But Suck It And See is not a trip into beat group retro or dank gothabilly. It does sound familiar, though. It sounds, mainly, like The Smiths. Or, more accurately, like solo Morrissey; mid-tempo rhythms, themes of curdled romance, guitars that ring and jangle, and an unmistakeably Smithsian edge to Turner’s increasingly deep and restrained vocals. Oh… and jokes. Except Turner’s waggish wordplay isn’t that funny anymore.

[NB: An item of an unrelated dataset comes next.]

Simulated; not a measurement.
{"formula": "LaBO3", "space_group": "R3m", "property": "relaxed structure and formation energy", "method": {"name": "r²SCAN", "program": "dft", "known_error": "On oxides and halides in our tests, it missed measured formation enthalpies by 0.07 eV per atom and volumes by 1% on average. Its competing phases and elements may have used any of our builds. Put on one zero, their energies agreed within 0.13 meV per atom in nine of ten, but about one magnetic run in fifty ended in another state."}, "notes": ["A learned potential took the relaxation's first steps, and DFT finished it. No distortion of lower symmetry was looked for, except any that an order of spins or orbitals brings, so the crystal may be unstable against one.", "The hull is built from a list of measured and predicted phases of these elements, in the same method. Most of those were relaxed by a learned potential and then loosely by DFT, which in a few left the potential's cell as it was.", "The formation energy is relative to double hcp La, α-rhombohedral B and O₂ molecules.", "The gap in r²SCAN is typically 20 to 30% too narrow, by our tests."], "values": {"formation_energy_eV_per_atom": -3.262, "energy_above_hull_meV_per_atom": 81, "cohesive_energy_eV_per_atom": 6.99, "band_gap_eV": 4.4, "gap_is_direct": false, "least_direct_gap_eV": 4.83, "density_g_per_cm3": 5.37, "volume_Å3_per_atom": 12.22, "magnetic_order": "none", "dimensions_of_bonding": 3, "is_polar": true, "nearest_neighbours_Å": {"B–O": 1.37, "La–O": 2.43}, "neighbours": {"La": "9 O (3 at 2.43 and 6 at 2.70 Å)", "B": "3 O at 1.37 Å", "O": "1 B at 1.37 Å and 3 La (1 at 2.43 and 2 at 2.70 Å)"}, "shortest_distances_of_other_pairs_Å": {"La–La": 4.0}, "lowest_mixture_of_other_formulas": [{"formula": "La4B6O15", "space_group": "C2/c", "share_of_atoms": 0.726, "formation_energy_eV_per_atom": -3.177, "structure_is_from": "the Materials Project"}, {"formula": "La26O27(BO3)8", "space_group": "P1", "share_of_atoms": 0.274, "formation_energy_eV_per_atom": -3.533, "structure_is_from": "the Materials Project"}], "energy_above_that_mixture_meV_per_atom": 12}, "measured": ["Measured on LaBO3 (high-temperature monoclinic, P21/m): density 5.06 g/cm³ (directly measured density).", "Measured on LaBO3 (high-temperature monoclinic, P21/m): density 5.12 g/cm³ (X-ray density).", "Measured on LaBO3 (Pnma): volume 12.52 Å³/atom (diffraction).", "Measured on LaBO3 (Pnma): volume 12.39 Å³/atom (296 K, diffraction)."], "structure": {"cell": {"a": 5.126, "c": 8.057}, "sites": [["La", "3a", 0, 0, 0], ["B", "3a", 0, 0, 0.4484], ["O", "9b", 0.1539, 0.8461, 0.4381]], "relaxed_in": "r²SCAN", "before_relaxation": {"source": "a calculated one from the Open Quantum Materials Database", "space_group": "R3m", "cell": {"a": 5.103, "c": 7.771}, "sites": [["La", "3a", 0, 0, 0], ["B", "3a", 0, 0, 0.4418], ["O", "9b", 0.155, 0.845, 0.4292]]}}, "notes_on_the_results": {"notes": ["Through its 9 O, La shares edges with 6 La and 3 B, and corners with 6 La and 3 B. Through its 3 O, B shares edges with 3 La, and corners with 3 La.", "The crystal lies 81 meV per atom above another structure of this formula, a measured one (COD 2208746) in space group Pnma. That structure has a formation energy of −3.343 eV per atom and 12.4 Å³ per atom, and is listed with 20 atoms in its primitive cell. On its own mesh of k-points, that structure's gap is 5.3 eV in r²SCAN.", "No moments survive from a start with parallel spins.", "The band gap is indirect, from the zone-boundary point k = (0, 0, 1.5) to Γ. The least direct gap lies at the zone-boundary point k = (0, 0, 1.5). Here k is in the reciprocal axes of the conventional cell."]}, "run_times": {"relaxation_and_ground_state": ["The learned potential PET-MAD, first guess at the structure, which DFT may not use (5 atoms): 11 s on 4 vCPUs (Intel Xeon).", "r²SCAN single point, 2 runs (5 atoms): 6 s (175 k-points, spin-polarised) and 9 s (864 k-points) on 4 vCPUs (Intel Xeon).", "r²SCAN relaxation (5 atoms, 175 k-points, 6 steps): 9 s on 4 vCPUs (Intel Xeon).", "r²SCAN single point with band energies, 3 runs (5 atoms, 175 k-points): from 4 s (bands at 14 k-points) to 9 s (bands at 110 k-points) on 4 vCPUs (Intel Xeon), summing to 19 s.", "Together these used 3.6 vCPU-minutes."]}}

The smartarse puns and pop culture references that made debut Whatever People Say I Am, That’s What I’m Not so striking appear to have become a trap that Turner can’t break free from. Five of the 11 songs here – this is a short, sharp album – are almost scuppered by the singer-guitarist’s increasingly strained attempts to be witty. “The Hellcat Spangled Shalalala” is a lovely mix of chiming highlife guitars and uplifting chorus. But Turner’s obsession with the theme of the femme fatale finds him fighting the law of diminishing poetic returns. “Home sweet home, home sweet home, home sweet booby trap/I took the batteries out my mysticism and put them in my thinking cap” he croons, and the song’s over before you’ve finished wincing. And “Don’t Sit Down…” remains a bizarre choice for a single, not least because no decent list song should find room for the clumsiness of “Fill in a circular hole with a peg that’s square”, let alone its nonsense about a “chip pan fire fight” and doing “the Macarena in the devil’s lair”.
Turner and co broke a habit of in-studio arranging and overdubbing for this record, rehearsing the songs and asking Ford to capture them as live as possible. Perhaps this explains the surprise twist in the Arctics’ career, whereby Turner’s lyrics have declined while Jamie Cook’s guitar playing has improved beyond recognition. Finding a ringing, sky-scraping style that combines elements of Johnny Marr, John Squire and The House Of Love’s Terry Bickers, Cook’s emergence as a guitar hero on the likes of “Black Treacle”, “All My Own Stunts” and “Piledriver Waltz” lends a whole new dimension to a band that initially depended on a kind of thrashing staccato clatter.
The closing “That’s Where You’re Wrong” sends the album out on a high, reminding you that the Arctics always sounded more Manchester than Sheffield. Even the biggest Arctics fan wouldn’t have suggested beauty among the band’s key qualities. But Suck It And See is full of beautiful tunes, beautifully played and beautifully produced. It’s a record that goes a long way toward breathing new life into the busted flush of English indie with a romantic Britpop sound that stands comparison with The Smiths, The La’s and New Order. But in order to complete that leap – and make a record that equals the impact of their first – the lead guitarist needs to give the songwriter a good, hard kick up the arse.